Current Reviews


Tom Strong #21 [Jason C.]

Posted: Thursday, September 4, 2003
By: Jason Cornwell

Writer: Alan Moore
Artists: Jerry Ordway (p), Trevor Scott, Karl Story & Richard Friend (i)

Publisher: America's Best Comics

The book opens with Tom Strong's mysterious visitor, who claims she's from a parallel Earth, continuing her story of how the Tom Strong of her world rose to become her world's greatest champion. With his steadfast ally/best friend Paul Saveen we see the other Tom Strong embarked on a series of adventures that are strikingly similar to those we witness our Tom Strong have, as he battles the evil Nazi super-woman Ingrid Weiss, time travels into the far past to encounter the living land mass Pangaean, is visited by a scientist ready to transfer his consciousness into a self replicating modular technology, and he even is called upon by Tom Strange to rescue Terra Obscura from a hostile alien life form. However unlike Tom Strong who defeated all these threats in combat, we see on this parallel world his counterpart & Paul Saveen managed to recruit most of these villains to fight for the side of good, and together they formed a band of heroes named the Strongmen of America. However, we see there is one detail that is the same on both worlds as we learn on this parallel Earth Tom Strong is in love with Dhalua, and this presents a problem as she's married to Paul Saveen. We then learn that this parallel Earth was ripped apart by a tragedy that stems from this love triangle, and that this woman has arrived to see her world never comes to exist.

=====

**About this task:** According to the review above, what is the name of the band of heroes that the parallel Tom Strong and Paul Saveen formed with the villains they recruited?

**Supplied entries:**
=====

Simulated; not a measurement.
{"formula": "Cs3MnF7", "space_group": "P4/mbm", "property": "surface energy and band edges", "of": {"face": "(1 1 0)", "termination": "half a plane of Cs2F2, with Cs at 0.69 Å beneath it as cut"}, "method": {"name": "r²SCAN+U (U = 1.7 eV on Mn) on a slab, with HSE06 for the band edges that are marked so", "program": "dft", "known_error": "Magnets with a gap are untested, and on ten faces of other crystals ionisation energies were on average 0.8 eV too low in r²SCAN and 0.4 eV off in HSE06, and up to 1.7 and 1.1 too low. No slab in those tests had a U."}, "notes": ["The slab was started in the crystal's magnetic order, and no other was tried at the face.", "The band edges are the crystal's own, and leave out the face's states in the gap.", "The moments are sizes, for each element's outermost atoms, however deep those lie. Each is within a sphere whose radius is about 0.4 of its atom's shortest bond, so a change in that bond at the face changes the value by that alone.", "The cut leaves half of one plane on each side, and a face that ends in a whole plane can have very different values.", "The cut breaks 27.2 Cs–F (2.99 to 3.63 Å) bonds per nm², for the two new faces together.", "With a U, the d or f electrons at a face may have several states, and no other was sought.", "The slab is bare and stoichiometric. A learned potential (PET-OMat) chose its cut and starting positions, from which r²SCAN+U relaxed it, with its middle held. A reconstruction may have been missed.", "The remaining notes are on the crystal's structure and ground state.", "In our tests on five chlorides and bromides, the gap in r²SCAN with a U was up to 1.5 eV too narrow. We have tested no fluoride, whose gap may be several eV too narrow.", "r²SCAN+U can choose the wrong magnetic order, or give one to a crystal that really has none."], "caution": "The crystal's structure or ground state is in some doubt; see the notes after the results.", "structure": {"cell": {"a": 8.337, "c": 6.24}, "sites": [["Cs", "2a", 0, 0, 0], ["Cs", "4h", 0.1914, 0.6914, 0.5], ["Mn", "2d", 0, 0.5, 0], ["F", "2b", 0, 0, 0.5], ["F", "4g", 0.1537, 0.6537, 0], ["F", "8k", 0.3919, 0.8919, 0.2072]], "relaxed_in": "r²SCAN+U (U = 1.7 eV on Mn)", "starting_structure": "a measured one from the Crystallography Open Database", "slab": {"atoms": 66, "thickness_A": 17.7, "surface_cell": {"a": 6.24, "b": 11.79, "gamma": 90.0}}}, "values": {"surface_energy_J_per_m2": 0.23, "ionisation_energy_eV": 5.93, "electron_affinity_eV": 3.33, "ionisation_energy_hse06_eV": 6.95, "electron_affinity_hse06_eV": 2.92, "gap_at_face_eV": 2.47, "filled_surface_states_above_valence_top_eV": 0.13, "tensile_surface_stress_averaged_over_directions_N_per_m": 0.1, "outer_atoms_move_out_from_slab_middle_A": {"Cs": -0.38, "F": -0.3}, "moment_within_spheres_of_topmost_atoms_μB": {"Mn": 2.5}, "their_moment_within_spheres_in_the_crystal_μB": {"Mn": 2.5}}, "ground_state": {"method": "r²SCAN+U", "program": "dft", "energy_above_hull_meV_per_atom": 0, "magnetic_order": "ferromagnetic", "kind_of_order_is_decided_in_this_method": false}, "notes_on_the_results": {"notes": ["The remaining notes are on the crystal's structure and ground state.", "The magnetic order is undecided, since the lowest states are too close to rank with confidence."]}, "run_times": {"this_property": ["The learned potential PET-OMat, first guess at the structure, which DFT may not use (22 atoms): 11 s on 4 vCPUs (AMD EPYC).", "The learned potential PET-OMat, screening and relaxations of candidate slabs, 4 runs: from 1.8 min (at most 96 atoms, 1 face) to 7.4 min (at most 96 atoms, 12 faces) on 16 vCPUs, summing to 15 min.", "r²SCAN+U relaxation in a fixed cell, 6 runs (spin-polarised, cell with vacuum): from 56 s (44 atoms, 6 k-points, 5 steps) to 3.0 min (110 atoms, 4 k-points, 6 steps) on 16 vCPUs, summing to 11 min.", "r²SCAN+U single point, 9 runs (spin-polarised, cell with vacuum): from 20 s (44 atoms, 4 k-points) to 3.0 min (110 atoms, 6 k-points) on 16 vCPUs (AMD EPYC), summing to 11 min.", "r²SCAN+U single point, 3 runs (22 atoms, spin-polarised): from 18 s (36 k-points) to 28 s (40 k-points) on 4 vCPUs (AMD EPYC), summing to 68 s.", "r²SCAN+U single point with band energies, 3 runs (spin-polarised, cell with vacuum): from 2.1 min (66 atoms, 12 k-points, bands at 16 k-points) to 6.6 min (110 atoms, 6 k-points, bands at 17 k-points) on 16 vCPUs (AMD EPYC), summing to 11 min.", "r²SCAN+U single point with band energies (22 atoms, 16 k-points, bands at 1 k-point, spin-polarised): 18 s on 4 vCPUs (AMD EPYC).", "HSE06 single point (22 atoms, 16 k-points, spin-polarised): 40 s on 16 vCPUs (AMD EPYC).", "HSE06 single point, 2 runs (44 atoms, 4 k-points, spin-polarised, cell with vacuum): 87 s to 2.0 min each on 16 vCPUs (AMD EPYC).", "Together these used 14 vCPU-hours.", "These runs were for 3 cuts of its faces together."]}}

=====

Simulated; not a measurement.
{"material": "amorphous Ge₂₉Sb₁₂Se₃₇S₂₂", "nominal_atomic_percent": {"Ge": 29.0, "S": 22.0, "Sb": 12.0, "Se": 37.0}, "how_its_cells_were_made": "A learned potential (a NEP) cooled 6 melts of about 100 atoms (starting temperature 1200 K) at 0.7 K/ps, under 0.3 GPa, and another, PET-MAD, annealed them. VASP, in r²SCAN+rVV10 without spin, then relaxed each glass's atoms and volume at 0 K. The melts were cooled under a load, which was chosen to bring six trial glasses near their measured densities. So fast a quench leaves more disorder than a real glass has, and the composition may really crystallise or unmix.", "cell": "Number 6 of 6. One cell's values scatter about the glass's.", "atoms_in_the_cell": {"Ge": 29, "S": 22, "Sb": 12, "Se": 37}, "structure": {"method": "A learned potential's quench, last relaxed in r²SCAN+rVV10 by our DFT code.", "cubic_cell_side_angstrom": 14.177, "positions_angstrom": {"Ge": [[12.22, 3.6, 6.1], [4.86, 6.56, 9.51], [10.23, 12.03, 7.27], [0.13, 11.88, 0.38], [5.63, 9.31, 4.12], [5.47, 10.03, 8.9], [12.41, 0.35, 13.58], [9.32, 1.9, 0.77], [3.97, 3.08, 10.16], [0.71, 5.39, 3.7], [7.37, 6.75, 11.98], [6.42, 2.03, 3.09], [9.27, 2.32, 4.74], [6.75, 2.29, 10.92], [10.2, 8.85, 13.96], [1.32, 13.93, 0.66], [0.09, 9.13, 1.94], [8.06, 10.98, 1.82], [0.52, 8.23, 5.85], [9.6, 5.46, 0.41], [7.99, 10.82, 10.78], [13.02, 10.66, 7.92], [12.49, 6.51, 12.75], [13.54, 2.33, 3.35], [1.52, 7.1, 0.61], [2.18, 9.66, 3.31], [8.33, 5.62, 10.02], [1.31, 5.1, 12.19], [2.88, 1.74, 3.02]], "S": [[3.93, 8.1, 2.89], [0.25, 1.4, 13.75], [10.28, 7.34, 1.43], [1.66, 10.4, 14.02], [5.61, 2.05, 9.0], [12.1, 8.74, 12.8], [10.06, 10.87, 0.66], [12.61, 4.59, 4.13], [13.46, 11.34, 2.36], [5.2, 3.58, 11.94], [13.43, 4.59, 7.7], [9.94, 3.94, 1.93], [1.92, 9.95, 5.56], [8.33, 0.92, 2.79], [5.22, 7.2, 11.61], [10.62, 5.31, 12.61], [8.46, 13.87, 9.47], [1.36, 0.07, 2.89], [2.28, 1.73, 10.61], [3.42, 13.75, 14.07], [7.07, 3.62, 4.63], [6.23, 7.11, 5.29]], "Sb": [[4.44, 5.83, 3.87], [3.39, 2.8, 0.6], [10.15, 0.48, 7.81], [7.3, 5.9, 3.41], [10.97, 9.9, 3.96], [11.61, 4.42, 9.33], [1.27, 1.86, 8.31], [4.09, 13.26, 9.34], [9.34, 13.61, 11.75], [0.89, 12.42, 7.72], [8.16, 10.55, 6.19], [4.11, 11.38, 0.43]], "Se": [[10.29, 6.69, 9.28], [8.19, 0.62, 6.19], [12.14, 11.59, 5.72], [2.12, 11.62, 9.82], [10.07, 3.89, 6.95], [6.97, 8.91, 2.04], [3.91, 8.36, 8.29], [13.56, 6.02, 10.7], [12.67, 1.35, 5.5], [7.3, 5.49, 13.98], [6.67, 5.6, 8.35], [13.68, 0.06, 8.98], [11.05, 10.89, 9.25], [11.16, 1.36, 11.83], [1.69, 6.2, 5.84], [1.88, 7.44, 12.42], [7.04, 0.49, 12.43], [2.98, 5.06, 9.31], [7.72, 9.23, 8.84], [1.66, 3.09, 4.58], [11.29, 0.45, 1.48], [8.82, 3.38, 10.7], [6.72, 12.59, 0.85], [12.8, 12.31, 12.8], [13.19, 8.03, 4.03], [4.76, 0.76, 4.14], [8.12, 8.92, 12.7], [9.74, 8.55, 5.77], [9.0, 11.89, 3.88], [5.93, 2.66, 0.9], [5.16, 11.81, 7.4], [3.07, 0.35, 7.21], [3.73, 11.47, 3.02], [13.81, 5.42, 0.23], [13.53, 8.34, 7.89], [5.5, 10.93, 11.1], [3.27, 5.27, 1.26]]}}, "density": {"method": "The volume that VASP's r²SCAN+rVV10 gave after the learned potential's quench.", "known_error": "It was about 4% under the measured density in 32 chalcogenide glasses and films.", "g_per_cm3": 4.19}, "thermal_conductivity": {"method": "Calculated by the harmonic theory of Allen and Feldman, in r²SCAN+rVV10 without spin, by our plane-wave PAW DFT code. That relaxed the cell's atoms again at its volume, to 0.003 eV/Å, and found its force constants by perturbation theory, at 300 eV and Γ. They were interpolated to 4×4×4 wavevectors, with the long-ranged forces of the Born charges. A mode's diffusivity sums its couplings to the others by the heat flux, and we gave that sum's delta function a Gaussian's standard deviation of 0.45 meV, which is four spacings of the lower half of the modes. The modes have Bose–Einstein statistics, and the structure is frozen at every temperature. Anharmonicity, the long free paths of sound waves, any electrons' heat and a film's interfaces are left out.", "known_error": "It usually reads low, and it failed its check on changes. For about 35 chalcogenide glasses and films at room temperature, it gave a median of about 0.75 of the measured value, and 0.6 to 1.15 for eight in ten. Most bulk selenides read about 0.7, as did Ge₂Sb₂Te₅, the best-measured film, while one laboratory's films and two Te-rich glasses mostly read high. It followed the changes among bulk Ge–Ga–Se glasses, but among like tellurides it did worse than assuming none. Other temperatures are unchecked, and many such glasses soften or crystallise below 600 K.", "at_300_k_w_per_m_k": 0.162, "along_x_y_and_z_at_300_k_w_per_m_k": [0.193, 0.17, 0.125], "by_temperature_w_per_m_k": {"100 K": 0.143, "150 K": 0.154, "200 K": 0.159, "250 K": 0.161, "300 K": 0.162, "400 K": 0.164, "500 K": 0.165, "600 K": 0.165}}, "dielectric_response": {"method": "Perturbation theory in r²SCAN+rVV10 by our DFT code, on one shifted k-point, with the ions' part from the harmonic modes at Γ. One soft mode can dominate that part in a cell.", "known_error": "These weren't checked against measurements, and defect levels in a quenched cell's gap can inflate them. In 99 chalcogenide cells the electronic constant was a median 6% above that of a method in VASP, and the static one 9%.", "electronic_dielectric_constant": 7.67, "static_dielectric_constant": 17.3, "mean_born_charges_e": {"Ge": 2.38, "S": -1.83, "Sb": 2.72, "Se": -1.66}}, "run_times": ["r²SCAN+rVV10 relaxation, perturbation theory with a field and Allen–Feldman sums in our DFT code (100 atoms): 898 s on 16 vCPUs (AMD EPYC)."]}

=====

**Reply to the exercise:** The band is named the Strongmen of America.